Stylish Films: Saltburn

Emerald Fennell’s directing career got off to a cracking start with the thought provoking ‘Promising Young Woman’ and she has now followed it up with the weird, wonderful and sometimes, a bit revolting ‘Saltburn’. A mixture of ‘The Talented Mr Ripley’ and ‘Brideshead Revisited‘, Saltburn has a young, middle class interloper (who claims to be working class in this case) becoming absorbed in the intoxicating, self centred, very eccentric world of the Catton family, so wonderfully revolting Evelyn Waugh was obsessed with them. What follows are shocks galore, dressed in the most exquisite of characters and styling, in the stunning confines of Saltburn itself.

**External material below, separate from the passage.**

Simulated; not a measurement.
{"formula": "Tl3CeCl7", "space_group": "Cm", "property": "band gap", "method": {"name": "HSE06, without phonons or spin–orbit coupling, but for the values that name the coupling", "program": "dft", "known_error": "In our three tests on gaps that end in an empty f level, HSE06 without spin–orbit coupling lay 0 to 1.1 eV above the measured optical gap."}, "notes": ["The change that spin–orbit coupling makes to the gap is from HSE06 made self-consistent with it.", "In our tests on five halides of Tl or Pb, HSE06's gap with the coupling was 0.4 to 1.0 eV narrower than the measured one.", "Coordinates of k are in the reciprocal axes of the conventional cell."], "caution": "The crystal's structure or ground state is in some doubt; see the notes after the results.", "values": {"band_gap_eV": 1.89, "gap_type": "indirect, but nearly direct", "valence_top_at": "zone-boundary point k = (0.5, 0.5, 0)", "conduction_bottom_at": "Γ", "least_direct_gap_eV": 1.91, "least_direct_gap_at": "zone-boundary point k = (0.5, 0.5, 0)", "band_gap_with_spin_orbit_eV": 1.74, "least_direct_gap_with_spin_orbit_eV": 1.75}, "structure": {"cell": {"a": 8.968, "b": 10.507, "c": 7.331, "beta": 110.27}, "sites": [["Tl", "2a", 0, 0, 0], ["Tl", "4b", 0.0765, 0.245, 0.4477], ["Ce", "2a", 0.4957, 0, 0.9163], ["Cl", "2a", 0.1724, 0, 0.7064], ["Cl", "2a", 0.3845, 0, 0.2073], ["Cl", "2a", 0.6645, 0, 0.6769], ["Cl", "4b", 0.2256, 0.3414, 0.1409], ["Cl", "4b", 0.419, 0.2365, 0.7569]], "relaxed_in": "r²SCAN+rVV10", "starting_structure": "a calculated one from the Alexandria database"}, "ground_state": {"method": "r²SCAN+rVV10", "program": "dft", "energy_above_hull_meV_per_atom": 34, "band_gap_eV": 1.03, "band_gap_with_spin_orbit_eV": 0.91, "magnetic_order": "none"}, "notes_on_the_results": {"notes": ["The remaining notes are on the crystal's structure and ground state.", "The crystal's relaxation moved far from the starting structure."]}, "run_times": {"this_property": ["HSE06 single point with band energies, 2 runs (11 atoms): 27 s (12 k-points, bands at 1 k-point) and 2.7 min (45 k-points, bands at 5 k-points) on 16 vCPUs.", "HSE06+SOC single point with band energies (11 atoms, 12 k-points, bands at 1 k-point): 3.9 min on 16 vCPUs (Intel Xeon).", "Together these used 1.9 vCPU-hours."]}}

The beauty of Saltburn is in the incredible cast, with two actresses absolutely stealing the show amongst fairly stellar competition. Rosamund Pike, as Elspeth, is just a revelation, she plays this totally unlikable, pretty horrible character to perfection, and looks incredible throughout. You totally buy into Elspeth, and it is hard to take your eyes of her whenever she is on the screen – outwardly concerned and caring, but she truthfully doesn’t care a fig for anyone, and that is shown in her treatment of Pamela, the second stand out character, played by Fennell favourite Carey Mulligan.

Pamela is the friend truly in need, who has outstayed her welcome, and yet seems to have no idea. She is almost like a glamorous Gothic witch, in black lace, with a rather savage haircut that gives her the bluntest of fringes. Elspeth invited her to stay thinking she would be interesting merely because she looks so striking, but has grown bored of her and can’t wait for her to go, almost forcing this vulnerable woman out of their home, but smiling as they do it. It is a cold portrait in utter cruelty served with a smile and is devastatingly good.

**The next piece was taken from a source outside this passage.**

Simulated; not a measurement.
{"formula": "V5Sb4", "space_group": "I4/m", "property": "Mössbauer parameters", "of": {"nucleus": "121Sb"}, "method": {"name": "r²SCAN", "program": "dft", "known_error": "In our tests its isomer shifts missed 16 measured ones by 0.5 mm/s on average, and its quadrupole couplings missed 83 measured ones of various elements, three of them Sb's, by 10% in the median."}, "notes": ["The parameters are for atoms at rest. The coupling is eQVzz, for a tabulated quadrupole moment Q of −543 mb (Stone, IAEA, INDC(NDS)-0833, 2021).", "The hyperfine field rests on the calculated magnetic order, leaves out its orbital and dipolar parts, and isn't given as a value. At Sb in Pd₂MnSb it was 15% too large (Phys. Rev. C 13, OSTI 7362589).", "The isomer shift is against InSb, from the density at the nucleus by a straight line that is fitted to measured shifts. In our tests that line put InSb itself at +0.47 mm/s, and not at zero. How well it ranks similar crystals hasn't been tested.", "Spin–orbit coupling is left out, which can move the gradients at and beside Sb. In our tests it moved some heavy elements' by next to nothing, and Bi's in Bi₂Se₃ by over half.", "The gradients are those of the magnetic state, whose order, uneven filling of the orbitals or slight distortion can give a site a gradient or an asymmetry that the structure's symmetry forbids.", "The remaining notes are on the crystal's structure and ground state.", "r²SCAN can give a metal moments that are too large, or that the real one lacks, and can choose the wrong order.", "r²SCAN's large moments on V made several metals' volumes over 5% too large in our tests."], "structure": {"cell": {"a": 10.223, "c": 3.531}, "sites": [["V", "2a", 0, 0, 0], ["V", "8h", 0.31, 0.3916, 0], ["Sb", "8h", 0.0695, 0.2779, 0]], "relaxed_in": "r²SCAN", "starting_structure": "a calculated one from the Materials Project"}, "values": {"sites": {"Sb": {"isomer_shift_mm_per_s": 0.53, "quadrupole_coupling_mm_per_s": 6.84, "Vzz_1e21_V_per_m2": -15.6, "asymmetry": 0.0, "Vzz_axis": "at right angles to c", "contact_hyperfine_field_T": null}}}, "ground_state": {"method": "r²SCAN", "program": "dft", "energy_above_hull_meV_per_atom": 65, "magnetic_order": "ferrimagnetic"}, "notes_on_the_results": {"notes": ["At Sb the calculation gives a contact hyperfine field of −53.4 T, counted as positive along the crystal's net spin moment.", "By Löwdin's projections, Sb's valence shell holds 1.66 s and 3.71 p electrons, of which the p orbital along the axis of Vzz holds 1.34 electrons, and the two across it 1.19 each on average. These counts move charge from anions to cations, so they compare only between sites with like neighbours, and to about 0.03 electron. So small an imbalance says little about the gradient. In a few test crystals an s electron was worth about −19 mm/s of shift, and a p electron +1."]}, "run_times": {"this_property": ["r²SCAN single point with electric field gradients, 2 runs (9 atoms, spin-polarised): 25 s (1,029 k-points) and 2.0 min (2,187 k-points) on 16 vCPUs.", "r²SCAN single point (9 atoms, 648 k-points, spin-polarised): 36 s on 16 vCPUs (AMD EPYC).", "Together these used 48 vCPU-minutes."]}}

The rest of the cast are very good too, not least Barry Keoghan as the lead Oliver Quick, a seemingly quiet outsider with totally hidden (and sinister) depths, and the beautiful Jacob Elordi (soon to be seen in Priscilla playing Elvis) as the object of his fixation, Felix Catton. Alison Oliver plays his troubled sister Venetia, with a sheer of bohemian glamour, whilst Archie Madekwe is Farleigh, Felix’s American cousin, who is both jealous of Oliver’s influence, and suspects he may be a viper in the nest. Rounding out the family is the always brilliant, slightly detached Richard E Grant as patriarch Sir James.

Saltburn is glossy, glamorous and slightly hollow, which totally reflects the family at the heart of the story, and the cuckoo who enters, and totally destroys their nest.